Sure, you may be getting used to the idea of sharing the road with cars that drive themselves — but how do you feel about cruising alongside an autonomous semi-truck?
According to Reuters, Tesla is working on a long-haul, electric, autonomous semi-truck that would travel in “platoons” that are led by one vehicle. As detailed in emails between Tesla and the Nevada Department of Motor Vehicles viewed by Reuters, the company is close to testing a prototype.
“To insure we are on the same page, our primary goal is the ability to operate our prototype test trucks in a continuous manner across the state line and within the States of Nevada and California in a platooning and/or Autonomous mode without having a person in the vehicle,” Tesla regulatory official Nasser Zamani wrote to a Nevada DMV official.
At the same time, Tesla is getting together with officials in California to discuss its autonomous trucks, a state DMV spokeswoman told Reuters.
Though Tesla declined to comment on the matter to Reuters, CEO Elon Musk announced in April that the company is planning to unveil an electric truck in September, so all these discussions seems to indicate that it’s preparing to compete in the autonomous truck business.
Doing so with an electric truck may prove pretty difficult however, due to current battery range limitations that make it tough for electric trucks to travel the long distances involved in long-haul transport.
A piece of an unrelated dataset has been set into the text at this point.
Calculated properties

At the DFT-r2SCAN level, Zr2Ru5Si3 (Cmc21) shows a C55 of 112 GPa and a C66 of 115 GPa. At the DFT-r2SCAN level, Cu2Pt3Pd2 (C2/m) shows a Pd 4d electron count per atom (filled states) of 9.4, a Pd 4d-band center vs. E_F (occupied states) of -2.45 eV, a Pt 5d electron count per atom (filled states) of 9.0, a Pt 5d-band center vs. E_F (occupied states) of -3.30 eV, a Cu 3d electron count per atom (filled states) of 9.8 and a Cu 3d-band center vs. E_F (occupied states) of -2.24 eV. According to r²SCAN+U+rVV10, linarite (PbCuSO6H2) has a V_zz at the S nucleus of -1.04 ×10²¹ V/m², an EFG asymmetry parameter η at the S site of 0.47, a magnitude of e²qQ/h at the S site of 1.75 MHz and a frequency of the uppermost S NQR line of 0.906 MHz. According to DFT-r2SCAN, the Mössbauer signal from 119Sn nuclei in Sn2In2Mg5 (C2/m) has a Sn isomer shift relative to CaSnO3 or SnO2 of 2.11 mm/s, a quadrupole splitting ΔE_Q of Sn of 0.45 mm/s, a V_zz at the Sn nucleus of -5.06 ×10²¹ V/m² and an EFG asymmetry parameter η at the Sn site of 0.66. At the DFT-r2SCAN level, Bi3IrO7 (P-1) shows an average Bader volume of Bi of 18.6 Å³, an average Bader volume of Ir of 11.9 Å³ and an average Bader volume of O of 13.1 Å³. At the DFT-r2SCAN level, Zn3Ir4Ti (I4/mmm) shows an average Bader volume of Ti of 8.3 Å³, an average Bader volume of Ir of 18.2 Å³ and an average Bader volume of Zn of 9.7 Å³. According to r²SCAN+rVV10, Sm3CeK4S8 (R-3m) has a closest Sm–S contact distance of 2.82 Å, a closest Ce–S contact distance of 2.86 Å and a closest K–S contact distance of 3.17 Å. According to r²SCAN+rVV10, NpInPb2Br8 (P2/m) has a hole effective mass along b of 0.93 m_e and a hole mass 19° off the a-axis of 27 m_e. At the DFT-r2SCAN level, ZnAgZr (P-6m2) shows a G-modulus of 42.1 GPa, an elastic modulus (E) of 112 GPa, a Poisson's ratio ν of 0.33, a ρ of 8.27 g/cm^3, a bulk modulus under hydrostatic loading of 110 GPa and a universal anisotropy of 1.3. At the DFT-r2SCAN level, MgTi2Pt9 (P4/mmm) shows a volume of 15.1 Å3/atom. At the r²SCAN+U level, Mn2Pb2Li8O11 (P1) shows an average QTAIM charge of Li of 0.90 e, an average QTAIM charge of Pb of 1.64 e, an average QTAIM charge of Mn of 1.93 e and an average QTAIM charge of O of -1.30 e. According to DFT-r2SCAN, Sn7Mn2Sr3 (Cmmm) has a heat of formation of -0.40 eV/atom. According to DFT-r2SCAN, Cu2PtPd (Cmmm) has a K_0 of 195 GPa. At the DFT-HSE06 level, CsBrF2 (Pnma) shows a calculated smallest direct gap of 5.17 eV and a calculated band-gap energy (incl. SOC) of 5.05 eV. According to r²SCAN+rVV10, UCu2Tl2Se4 (C2/m) has a conduction-band effective mass of 2.80 m_e. According to r²SCAN+U, (VO)3(AsO4)2·2H2O (P-1) has a ratio of bulk to shear moduli (K/G) of 1.58, a longitudinal wave velocity of 6.31 km/s, a transverse elastic wave velocity v_t of 3.69 km/s, an average speed of sound of 4.09 km/s, a Debye temperature θ_D of 555 K and a minimum phonon thermal conductivity of 1.6 W/mK.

As one lithium-ion battery researcher explains to Reuters, the massive batteries required would basically be the truck’s cargo.
Crowded streets
Of course, Tesla isn’t the only company interested in autonomous commercial transport: In 2015, a company called Freightliner got a license to test its autonomous tractor-trailer truck in Nevada.
Amazon is also working on figuring out how it could use autonomous delivery vehicles — including trucks, forklifts, drones, and sedans.
Most recently, the California DMV started looking into whether Uber may have broken the law by testing its autonomous trucks in the states without getting permission first. Uber claims that the technology its testing is “driver assist” features, like blind spot detection, crash prevention systems, and dynamic cruise control.